Find each line below that includes "modulus", then copy it.

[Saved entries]
┄┄┄┄┄┄┄┄┄┄

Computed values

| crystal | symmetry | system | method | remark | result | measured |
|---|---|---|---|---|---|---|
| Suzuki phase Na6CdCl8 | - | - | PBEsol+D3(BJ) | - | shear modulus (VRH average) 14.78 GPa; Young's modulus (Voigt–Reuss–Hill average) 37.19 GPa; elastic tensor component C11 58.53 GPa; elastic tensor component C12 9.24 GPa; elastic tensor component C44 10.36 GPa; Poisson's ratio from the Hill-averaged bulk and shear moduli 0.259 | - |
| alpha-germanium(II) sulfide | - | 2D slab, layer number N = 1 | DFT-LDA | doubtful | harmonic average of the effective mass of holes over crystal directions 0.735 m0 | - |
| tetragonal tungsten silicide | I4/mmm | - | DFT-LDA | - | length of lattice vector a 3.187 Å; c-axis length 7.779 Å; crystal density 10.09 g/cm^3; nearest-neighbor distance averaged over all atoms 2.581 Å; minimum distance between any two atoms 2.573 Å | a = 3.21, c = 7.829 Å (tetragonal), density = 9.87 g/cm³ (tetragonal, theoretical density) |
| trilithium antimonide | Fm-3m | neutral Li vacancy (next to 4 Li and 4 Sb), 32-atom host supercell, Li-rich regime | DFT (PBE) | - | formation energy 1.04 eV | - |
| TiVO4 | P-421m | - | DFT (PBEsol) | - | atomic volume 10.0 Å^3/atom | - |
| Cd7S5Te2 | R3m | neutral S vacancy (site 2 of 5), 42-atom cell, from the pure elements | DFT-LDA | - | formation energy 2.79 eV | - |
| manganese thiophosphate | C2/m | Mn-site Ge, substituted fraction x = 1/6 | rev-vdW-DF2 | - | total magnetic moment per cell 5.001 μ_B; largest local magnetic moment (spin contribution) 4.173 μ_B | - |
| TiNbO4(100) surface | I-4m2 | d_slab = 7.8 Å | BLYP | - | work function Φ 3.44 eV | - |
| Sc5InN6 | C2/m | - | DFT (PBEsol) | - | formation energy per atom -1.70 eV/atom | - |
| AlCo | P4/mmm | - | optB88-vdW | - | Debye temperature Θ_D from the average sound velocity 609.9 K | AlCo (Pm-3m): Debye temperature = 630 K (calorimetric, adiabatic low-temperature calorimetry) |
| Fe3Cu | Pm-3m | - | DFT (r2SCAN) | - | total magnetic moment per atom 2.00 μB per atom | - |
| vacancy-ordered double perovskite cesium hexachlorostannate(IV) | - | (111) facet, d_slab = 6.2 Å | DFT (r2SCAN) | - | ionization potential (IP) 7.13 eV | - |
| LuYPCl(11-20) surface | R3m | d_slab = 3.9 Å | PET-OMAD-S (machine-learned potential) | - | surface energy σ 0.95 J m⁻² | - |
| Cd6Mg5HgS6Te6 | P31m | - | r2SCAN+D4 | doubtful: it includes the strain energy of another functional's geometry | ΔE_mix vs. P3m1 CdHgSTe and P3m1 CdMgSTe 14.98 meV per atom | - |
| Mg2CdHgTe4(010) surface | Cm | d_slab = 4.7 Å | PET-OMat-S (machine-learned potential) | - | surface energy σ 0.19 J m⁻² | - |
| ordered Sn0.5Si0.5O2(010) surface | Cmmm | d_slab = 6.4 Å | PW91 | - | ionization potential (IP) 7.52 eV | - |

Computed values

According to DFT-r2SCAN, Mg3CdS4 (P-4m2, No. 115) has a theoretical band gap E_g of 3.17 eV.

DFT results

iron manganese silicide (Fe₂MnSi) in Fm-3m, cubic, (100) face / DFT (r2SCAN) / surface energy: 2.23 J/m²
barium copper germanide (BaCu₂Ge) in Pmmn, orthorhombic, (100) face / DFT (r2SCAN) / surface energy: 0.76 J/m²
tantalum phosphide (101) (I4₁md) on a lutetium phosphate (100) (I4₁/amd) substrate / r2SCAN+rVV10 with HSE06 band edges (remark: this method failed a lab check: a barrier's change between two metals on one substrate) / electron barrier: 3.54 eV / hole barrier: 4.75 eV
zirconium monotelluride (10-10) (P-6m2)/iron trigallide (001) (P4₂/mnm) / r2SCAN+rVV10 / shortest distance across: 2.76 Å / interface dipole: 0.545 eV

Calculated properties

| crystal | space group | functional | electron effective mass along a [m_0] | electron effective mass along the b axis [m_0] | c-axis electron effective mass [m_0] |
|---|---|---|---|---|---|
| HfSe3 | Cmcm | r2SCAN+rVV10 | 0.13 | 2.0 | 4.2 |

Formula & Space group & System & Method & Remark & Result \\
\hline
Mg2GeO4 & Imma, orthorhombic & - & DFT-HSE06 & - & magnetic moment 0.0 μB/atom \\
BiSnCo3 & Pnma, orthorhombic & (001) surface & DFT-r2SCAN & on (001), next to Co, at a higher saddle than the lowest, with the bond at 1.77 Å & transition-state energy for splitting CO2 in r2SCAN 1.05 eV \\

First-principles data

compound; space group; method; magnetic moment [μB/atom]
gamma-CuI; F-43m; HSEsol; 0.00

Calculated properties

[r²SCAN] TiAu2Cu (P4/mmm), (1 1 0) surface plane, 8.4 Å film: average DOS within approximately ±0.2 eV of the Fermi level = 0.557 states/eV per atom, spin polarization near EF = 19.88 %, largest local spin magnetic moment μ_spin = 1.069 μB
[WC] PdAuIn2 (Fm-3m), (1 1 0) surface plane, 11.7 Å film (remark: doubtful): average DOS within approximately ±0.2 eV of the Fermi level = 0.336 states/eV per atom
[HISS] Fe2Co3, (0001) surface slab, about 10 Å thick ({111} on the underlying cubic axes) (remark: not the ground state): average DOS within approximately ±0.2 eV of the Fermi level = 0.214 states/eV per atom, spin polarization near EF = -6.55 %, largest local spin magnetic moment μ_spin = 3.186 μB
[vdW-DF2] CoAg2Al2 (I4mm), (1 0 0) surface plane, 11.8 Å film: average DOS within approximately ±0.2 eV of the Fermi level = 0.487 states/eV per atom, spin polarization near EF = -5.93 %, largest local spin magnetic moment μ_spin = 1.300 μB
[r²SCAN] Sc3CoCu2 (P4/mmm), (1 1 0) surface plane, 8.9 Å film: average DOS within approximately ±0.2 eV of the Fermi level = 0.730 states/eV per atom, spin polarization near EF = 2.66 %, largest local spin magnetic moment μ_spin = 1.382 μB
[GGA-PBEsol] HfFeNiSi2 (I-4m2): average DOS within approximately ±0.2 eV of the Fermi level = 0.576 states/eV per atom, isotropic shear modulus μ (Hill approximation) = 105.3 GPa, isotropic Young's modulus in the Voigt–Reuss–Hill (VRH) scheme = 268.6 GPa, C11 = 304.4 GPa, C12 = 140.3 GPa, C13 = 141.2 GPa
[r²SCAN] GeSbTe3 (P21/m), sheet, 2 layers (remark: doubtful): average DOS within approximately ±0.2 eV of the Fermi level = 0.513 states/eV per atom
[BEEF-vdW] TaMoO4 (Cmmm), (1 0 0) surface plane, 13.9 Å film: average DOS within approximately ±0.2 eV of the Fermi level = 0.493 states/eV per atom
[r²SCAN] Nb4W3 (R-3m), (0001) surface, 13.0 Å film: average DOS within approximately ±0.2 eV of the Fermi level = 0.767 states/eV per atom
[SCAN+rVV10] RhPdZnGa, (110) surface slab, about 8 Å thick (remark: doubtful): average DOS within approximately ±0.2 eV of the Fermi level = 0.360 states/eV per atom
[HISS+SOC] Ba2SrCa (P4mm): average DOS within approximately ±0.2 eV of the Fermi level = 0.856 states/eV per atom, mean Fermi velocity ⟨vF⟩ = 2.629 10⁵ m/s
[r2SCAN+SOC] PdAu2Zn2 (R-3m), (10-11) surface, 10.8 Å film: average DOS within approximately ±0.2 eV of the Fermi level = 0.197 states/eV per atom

┄┄┄┄┄┄┄┄┄┄

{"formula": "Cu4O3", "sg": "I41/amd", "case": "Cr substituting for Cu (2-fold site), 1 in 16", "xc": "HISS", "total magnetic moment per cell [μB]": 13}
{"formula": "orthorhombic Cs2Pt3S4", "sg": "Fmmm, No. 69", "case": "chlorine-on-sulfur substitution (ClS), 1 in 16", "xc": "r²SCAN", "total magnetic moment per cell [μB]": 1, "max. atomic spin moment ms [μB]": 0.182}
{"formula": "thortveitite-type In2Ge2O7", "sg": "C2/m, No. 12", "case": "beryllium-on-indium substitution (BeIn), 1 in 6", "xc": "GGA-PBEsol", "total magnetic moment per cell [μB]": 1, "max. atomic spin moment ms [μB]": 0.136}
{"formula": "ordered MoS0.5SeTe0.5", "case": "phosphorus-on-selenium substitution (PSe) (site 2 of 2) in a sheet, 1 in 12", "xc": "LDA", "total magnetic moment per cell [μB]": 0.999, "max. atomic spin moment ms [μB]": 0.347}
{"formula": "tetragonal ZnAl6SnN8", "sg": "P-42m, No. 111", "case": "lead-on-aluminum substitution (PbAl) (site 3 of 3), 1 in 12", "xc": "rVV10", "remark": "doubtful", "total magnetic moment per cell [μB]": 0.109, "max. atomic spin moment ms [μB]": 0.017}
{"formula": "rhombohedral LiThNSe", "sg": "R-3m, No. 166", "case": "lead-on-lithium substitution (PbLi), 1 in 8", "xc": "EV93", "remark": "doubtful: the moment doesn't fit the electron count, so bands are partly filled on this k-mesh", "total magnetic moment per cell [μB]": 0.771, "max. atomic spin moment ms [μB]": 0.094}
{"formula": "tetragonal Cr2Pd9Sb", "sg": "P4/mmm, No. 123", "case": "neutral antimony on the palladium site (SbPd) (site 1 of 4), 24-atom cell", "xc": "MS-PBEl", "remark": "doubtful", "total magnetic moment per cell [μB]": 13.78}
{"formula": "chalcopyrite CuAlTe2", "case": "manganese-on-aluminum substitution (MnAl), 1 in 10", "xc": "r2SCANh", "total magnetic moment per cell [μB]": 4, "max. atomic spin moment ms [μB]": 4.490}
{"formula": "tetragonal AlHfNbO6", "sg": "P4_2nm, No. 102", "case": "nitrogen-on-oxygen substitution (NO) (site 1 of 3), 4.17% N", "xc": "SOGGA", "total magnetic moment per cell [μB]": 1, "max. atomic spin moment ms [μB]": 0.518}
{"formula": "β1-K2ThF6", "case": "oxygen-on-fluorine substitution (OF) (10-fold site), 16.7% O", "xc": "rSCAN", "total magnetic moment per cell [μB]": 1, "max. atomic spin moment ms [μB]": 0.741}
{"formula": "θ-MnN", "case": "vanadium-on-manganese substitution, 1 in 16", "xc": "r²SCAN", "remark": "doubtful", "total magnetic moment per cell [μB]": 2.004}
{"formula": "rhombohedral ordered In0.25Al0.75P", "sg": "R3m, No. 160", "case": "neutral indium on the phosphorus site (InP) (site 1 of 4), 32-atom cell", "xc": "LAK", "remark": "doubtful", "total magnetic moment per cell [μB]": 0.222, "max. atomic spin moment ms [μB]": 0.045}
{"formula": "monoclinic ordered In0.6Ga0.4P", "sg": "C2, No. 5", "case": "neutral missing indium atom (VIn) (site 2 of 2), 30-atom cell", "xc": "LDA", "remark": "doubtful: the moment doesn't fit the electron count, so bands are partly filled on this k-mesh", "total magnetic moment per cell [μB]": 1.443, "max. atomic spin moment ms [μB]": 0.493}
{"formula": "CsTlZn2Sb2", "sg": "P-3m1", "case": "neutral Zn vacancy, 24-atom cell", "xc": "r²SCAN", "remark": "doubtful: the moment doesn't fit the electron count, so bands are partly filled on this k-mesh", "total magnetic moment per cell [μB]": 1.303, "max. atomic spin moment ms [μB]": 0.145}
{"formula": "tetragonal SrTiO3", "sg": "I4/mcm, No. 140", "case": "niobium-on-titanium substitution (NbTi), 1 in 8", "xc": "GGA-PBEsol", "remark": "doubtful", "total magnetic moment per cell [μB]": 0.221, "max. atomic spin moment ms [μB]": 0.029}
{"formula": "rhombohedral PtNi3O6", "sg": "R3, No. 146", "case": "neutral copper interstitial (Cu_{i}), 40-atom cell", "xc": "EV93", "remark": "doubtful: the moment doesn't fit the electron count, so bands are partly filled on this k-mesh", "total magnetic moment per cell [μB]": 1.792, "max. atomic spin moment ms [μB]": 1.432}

┄┄┄┄┄┄┄┄┄┄

▸ YOUR RESPONSE
| Suzuki phase Na6CdCl8 | - | - | PBEsol+D3(BJ) | - | shear modulus (VRH average) 14.78 GPa; Young's modulus (Voigt–Reuss–Hill average) 37.19 GPa; elastic tensor component C11 58.53 GPa; elastic tensor component C12 9.24 GPa; elastic tensor component C44 10.36 GPa; Poisson's ratio from the Hill-averaged bulk and shear moduli 0.259 | - |
[GGA-PBEsol] HfFeNiSi2 (I-4m2): average DOS within approximately ±0.2 eV of the Fermi level = 0.576 states/eV per atom, isotropic shear modulus μ (Hill approximation) = 105.3 GPa, isotropic Young's modulus in the Voigt–Reuss–Hill (VRH) scheme = 268.6 GPa, C11 = 304.4 GPa, C12 = 140.3 GPa, C13 = 141.2 GPa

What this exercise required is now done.